WHAT YOU ARE ASKED TO DO —
Using the passage on computing the sine function with a series, please explain in one to three sentences why the curves show dashed lines for \(N>85\).

(TEXT SECTION)

A good test for this function is the evaluation of \(\sin(x)\) at values \(x = k\pi\), where \(k\) is an integer. We know that \(\sin(k\pi) = 0\) and the return value from the numeric function can directly be used as the absolute error of the computation. The figure below shows results for some values of \(k\) plotted against \(N\).

For small values of \(k\), this series converges relatively quickly. But for larger \(k\) you can see that more and more terms are needed. The error even grows first before being reduced. Just like the example above, the truncation error requires large values of \(N\) to reach a good accuracy of the result. In practice, you would not calculate the \(\sin\) function this way. Instead you would make use of known properties, such as \(\sin(2k\pi + x) = \sin(x)\) for integer \(k\), to transform the argument into a range where fast convergence is guaranteed.

However, I would like to continue my analysis of this function because it shows two more interesting pitfalls when performing long sums. First, you will notice that the curves in the figure above show dashed lines for \(N>85\). This is because the implementation I showed above will actually fail with a range error. The `pow`

function and the factorial both start producing numbers that exceed the valid range of `double`

floating-point numbers. The quotient of the two, on the other hand, remains well-behaved. It is, therefore, better to write the Taylor series using a recursive definition of the terms.

(End TEXT SECTION)
(INFORMATION SUPPLIED)

crystal, symmetry, functional, remark, result
LaMn2O6, P-31m, DFT (PBEsol), -, transverse speed of sound in a polycrystal 3.055 km/s; elastic Debye temperature 448.5 K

(End INFORMATION SUPPLIED)

RESULT OF THE TASK —
The implementation fails with a range error for those values of \(N\). The `pow` function and the factorial both start producing numbers that exceed the valid range of `double` floating-point numbers.